If you're up for a challenge, your script can get the same data directly from the CDC website. Try it out!
Your script should answer the following questions using the data:
- What percentage of adults in the 18–34-year age range saw a doctor for a “Wellness Visit” in 2019 and 2020?
- According to the data, which group of adults had the highest percentage of “Obesity” in 2020?
- According to the data, which groups of adults had an increased percentage of “Difficulty communicating” from 2019 to 2020? Note that classifications of adults may differ from year to year, so you should include in the comparison only those groups that appeared in both the 2019 and 2020 data.
A few notes:
- You'll need to spend some time with the JSON data before you start coding to understand how it is structured.
- The first block of data, entitled “meta,” describes information included in the data and how to interpret it.
- The second portion, entitled “data,” is the raw information from 2019 and 2020.
- You will likely need to spend time reviewing the “meta” information, and your script will consume data elements from the “data” section.
- Real-world data often has problems. Your script will need to account for these problems and work around them. For example, most measurements in this dataset contain a percentage and a confidence range. All percentages should be more than 0 and less than 100 and should fall within the confidence range, or they should be excluded. If a measurement does not have a confidence range, then it should also be excluded.
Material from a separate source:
0.9636], ["O", 0.5856, 0.07, 0.7634], ["Ti", 0.632, 0.6855, 0.6595], ["O", 0.999, 0.9283, 0.8616], ["Ti", 0.9854, 0.8534, 0.6537], ["Ti", 0.8256, 0.3172, 0.6541], ["N", 0.0543, 0.8633, 0.9148], ["O", 0.1567, 0.8563, 0.962], ["O", 0.1293, 0.581, 0.7622], ["O", 0.9752, 0.7649, 0.8016], ["O", 0.2001, 0.6778, 0.9251], ["Ti", 0.8247, 0.6433, 0.779], ["Si", 0.1419, 0.0237, 0.8436], ["Si", 0.6885, 0.0487, 0.8767], ["O", 0.4722, 0.2166, 0.7823], ["O", 0.9969, 0.1834, 0.6843], ["O", 0.3728, 0.3302, 0.8218], ["O", 0.4323, 0.9231, 0.8282], ["N", 0.8486, 0.1734, 0.6379], ["N", 0.1255, 0.7921, 0.7322], ["Ti", 0.9948, 0.1652, 0.9392], ["O", 0.2888, 0.4682, 0.9183], ["N", 0.8171, 0.1593, 0.9585], ["Ti", 0.1652, 0.495, 0.6566], ["O", 0.3494, 0.5147, 0.7445], ["Ti", 0.2335, 0.9847, 0.7141], ["Ti", 0.5572, 0.898, 0.7533], ["Ti", 0.3089, 0.207, 0.7926], ["O", 0.4965, 0.6437, 0.6857], ["O", 0.1835, 0.1178, 0.7118], ["O", 0.6691, 0.3126, 0.965], ["O", 0.0534, 0.3894, 0.7981]]}, "definitions": "The barrier for holes is the channel's valence edge less the insulator's, and that for electrons is the insulator's conduction edge less the channel's. By our own rule, the glass's valence edge passes over one filled level for every 20 anions, which in oxides usually puts it 0.2 to 0.7 eV under the highest, and with nitrogen can put it further. Its conduction edge passes over up to as many empty levels that are spread over fewer than ten atoms.", "run_times": ["r²SCAN and HSE06 on the channel's crystal (4 atoms): 11 s on 16 vCPUs (Intel Xeon).", "melt, quench and vibrations of the glass with PET-MAD, 6 runs (113 atoms): 1,363 to 2,914 s each on 4 vCPUs (AMD EPYC, Intel Xeon).", "r²SCAN relaxation of the glass in the DFT code, 6 runs (113 atoms): 298 to 844 s each on 16 vCPUs (Intel Xeon).", "levels of the glass in the DFT code, once with HSE06 and twice with dielectric-dependent PBE0, 6 runs (113 atoms): 553 to 2,884 s each on 16 vCPUs (AMD EPYC, Intel Xeon).", "melt and quench of the insulator on the channel with PET-MAD, 10 runs (289 atoms): 1,116 to 4,372 s each on 16 vCPUs (AMD EPYC).", "r²SCAN relaxation of the stack in the DFT code, 10 runs (379 atoms): 285 to 872 s each on 16 vCPUs (AMD EPYC, Intel Xeon)."]}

- This dataset has numbers expressed as strings instead of their native type. You should convert them to float or int as appropriate if you want to perform numerical comparisons on them.
The script should print answers to each of the three questions.
The script should use only the data contained in the JSON file to make its determination. No other data sources or “hard-coding” is permitted.
See the culminating project rubric for grading details.